→ What the task asks: The reply must consist of the entire listing, reproduced exactly.

→ Records supplied:
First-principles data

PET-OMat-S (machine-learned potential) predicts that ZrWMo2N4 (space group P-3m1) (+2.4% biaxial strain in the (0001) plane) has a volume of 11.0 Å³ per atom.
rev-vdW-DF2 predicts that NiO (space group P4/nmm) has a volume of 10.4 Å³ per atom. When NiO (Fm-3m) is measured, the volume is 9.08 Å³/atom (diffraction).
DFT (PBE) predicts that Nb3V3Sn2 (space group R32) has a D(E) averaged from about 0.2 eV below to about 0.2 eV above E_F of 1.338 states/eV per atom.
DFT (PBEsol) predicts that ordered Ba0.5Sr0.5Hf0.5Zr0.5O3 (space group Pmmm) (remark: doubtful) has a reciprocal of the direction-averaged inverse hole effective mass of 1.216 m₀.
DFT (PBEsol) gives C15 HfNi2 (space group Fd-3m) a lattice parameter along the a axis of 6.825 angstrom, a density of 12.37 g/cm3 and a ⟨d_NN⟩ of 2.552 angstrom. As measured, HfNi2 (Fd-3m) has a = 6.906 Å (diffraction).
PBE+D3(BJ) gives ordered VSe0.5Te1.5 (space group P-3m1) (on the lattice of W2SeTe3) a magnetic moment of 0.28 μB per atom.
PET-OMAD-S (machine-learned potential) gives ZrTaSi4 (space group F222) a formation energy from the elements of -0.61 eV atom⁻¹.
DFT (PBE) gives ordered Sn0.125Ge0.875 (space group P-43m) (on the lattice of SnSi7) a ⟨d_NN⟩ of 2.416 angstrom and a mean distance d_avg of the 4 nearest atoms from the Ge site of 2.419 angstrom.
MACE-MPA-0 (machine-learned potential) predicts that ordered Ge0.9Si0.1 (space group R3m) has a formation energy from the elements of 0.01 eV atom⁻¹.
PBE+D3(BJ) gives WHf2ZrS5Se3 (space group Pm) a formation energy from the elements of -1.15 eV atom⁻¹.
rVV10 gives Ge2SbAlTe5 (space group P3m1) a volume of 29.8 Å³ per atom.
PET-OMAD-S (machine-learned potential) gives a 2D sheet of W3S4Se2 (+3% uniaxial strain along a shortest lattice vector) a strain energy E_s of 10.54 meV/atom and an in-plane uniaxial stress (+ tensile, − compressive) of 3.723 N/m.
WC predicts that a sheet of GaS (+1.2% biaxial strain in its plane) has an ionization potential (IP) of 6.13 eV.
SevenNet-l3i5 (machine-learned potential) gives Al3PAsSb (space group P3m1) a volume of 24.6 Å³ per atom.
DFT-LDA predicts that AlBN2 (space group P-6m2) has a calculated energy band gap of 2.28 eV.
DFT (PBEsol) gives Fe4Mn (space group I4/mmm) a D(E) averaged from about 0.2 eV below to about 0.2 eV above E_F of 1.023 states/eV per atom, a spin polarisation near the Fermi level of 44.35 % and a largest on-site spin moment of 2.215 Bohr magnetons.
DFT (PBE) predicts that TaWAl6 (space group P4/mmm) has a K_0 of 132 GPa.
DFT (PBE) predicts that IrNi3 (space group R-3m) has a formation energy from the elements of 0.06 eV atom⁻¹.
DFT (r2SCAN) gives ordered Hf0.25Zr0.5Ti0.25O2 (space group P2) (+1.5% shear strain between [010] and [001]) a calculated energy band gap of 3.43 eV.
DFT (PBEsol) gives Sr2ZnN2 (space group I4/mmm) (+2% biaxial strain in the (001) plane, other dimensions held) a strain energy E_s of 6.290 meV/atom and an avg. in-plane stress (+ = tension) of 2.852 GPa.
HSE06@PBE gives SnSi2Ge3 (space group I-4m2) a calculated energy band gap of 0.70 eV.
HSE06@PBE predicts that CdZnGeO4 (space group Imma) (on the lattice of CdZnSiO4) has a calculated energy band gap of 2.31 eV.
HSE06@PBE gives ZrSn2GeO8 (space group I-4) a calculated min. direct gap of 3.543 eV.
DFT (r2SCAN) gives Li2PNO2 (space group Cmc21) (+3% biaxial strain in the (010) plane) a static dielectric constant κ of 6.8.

→ Answer to this problem:
First-principles data

PET-OMat-S (machine-learned potential) predicts that ZrWMo2N4 (space group P-3m1) (+2.4% biaxial strain in the (0001) plane) has a volume of 11.0 Å³ per atom.
rev-vdW-DF2 predicts that NiO (space group P4/nmm) has a volume of 10.4 Å³ per atom. When NiO (Fm-3m) is measured, the volume is 9.08 Å³/atom (diffraction).
DFT (PBE) predicts that Nb3V3Sn2 (space group R32) has a D(E) averaged from about 0.2 eV below to about 0.2 eV above E_F of 1.338 states/eV per atom.
DFT (PBEsol) predicts that ordered Ba0.5Sr0.5Hf0.5Zr0.5O3 (space group Pmmm) (remark: doubtful) has a reciprocal of the direction-averaged inverse hole effective mass of 1.216 m₀.
DFT (PBEsol) gives C15 HfNi2 (space group Fd-3m) a lattice parameter along the a axis of 6.825 angstrom, a density of 12.37 g/cm3 and a ⟨d_NN⟩ of 2.552 angstrom. As measured, HfNi2 (Fd-3m) has a = 6.906 Å (diffraction).
PBE+D3(BJ) gives ordered VSe0.5Te1.5 (space group P-3m1) (on the lattice of W2SeTe3) a magnetic moment of 0.28 μB per atom.
PET-OMAD-S (machine-learned potential) gives ZrTaSi4 (space group F222) a formation energy from the elements of -0.61 eV atom⁻¹.
DFT (PBE) gives ordered Sn0.125Ge0.875 (space group P-43m) (on the lattice of SnSi7) a ⟨d_NN⟩ of 2.416 angstrom and a mean distance d_avg of the 4 nearest atoms from the Ge site of 2.419 angstrom.
MACE-MPA-0 (machine-learned potential) predicts that ordered Ge0.9Si0.1 (space group R3m) has a formation energy from the elements of 0.01 eV atom⁻¹.
PBE+D3(BJ) gives WHf2ZrS5Se3 (space group Pm) a formation energy from the elements of -1.15 eV atom⁻¹.
rVV10 gives Ge2SbAlTe5 (space group P3m1) a volume of 29.8 Å³ per atom.
PET-OMAD-S (machine-learned potential) gives a 2D sheet of W3S4Se2 (+3% uniaxial strain along a shortest lattice vector) a strain energy E_s of 10.54 meV/atom and an in-plane uniaxial stress (+ tensile, − compressive) of 3.723 N/m.
WC predicts that a sheet of GaS (+1.2% biaxial strain in its plane) has an ionization potential (IP) of 6.13 eV.
SevenNet-l3i5 (machine-learned potential) gives Al3PAsSb (space group P3m1) a volume of 24.6 Å³ per atom.
DFT-LDA predicts that AlBN2 (space group P-6m2) has a calculated energy band gap of 2.28 eV.
DFT (PBEsol) gives Fe4Mn (space group I4/mmm) a D(E) averaged from about 0.2 eV below to about 0.2 eV above E_F of 1.023 states/eV per atom, a spin polarisation near the Fermi level of 44.35 % and a largest on-site spin moment of 2.215 Bohr magnetons.
DFT (PBE) predicts that TaWAl6 (space group P4/mmm) has a K_0 of 132 GPa.
DFT (PBE) predicts that IrNi3 (space group R-3m) has a formation energy from the elements of 0.06 eV atom⁻¹.
DFT (r2SCAN) gives ordered Hf0.25Zr0.5Ti0.25O2 (space group P2) (+1.5% shear strain between [010] and [001]) a calculated energy band gap of 3.43 eV.
DFT (PBEsol) gives Sr2ZnN2 (space group I4/mmm) (+2% biaxial strain in the (001) plane, other dimensions held) a strain energy E_s of 6.290 meV/atom and an avg. in-plane stress (+ = tension) of 2.852 GPa.
HSE06@PBE gives SnSi2Ge3 (space group I-4m2) a calculated energy band gap of 0.70 eV.
HSE06@PBE predicts that CdZnGeO4 (space group Imma) (on the lattice of CdZnSiO4) has a calculated energy band gap of 2.31 eV.
HSE06@PBE gives ZrSn2GeO8 (space group I-4) a calculated min. direct gap of 3.543 eV.
DFT (r2SCAN) gives Li2PNO2 (space group Cmc21) (+3% biaxial strain in the (010) plane) a static dielectric constant κ of 6.8.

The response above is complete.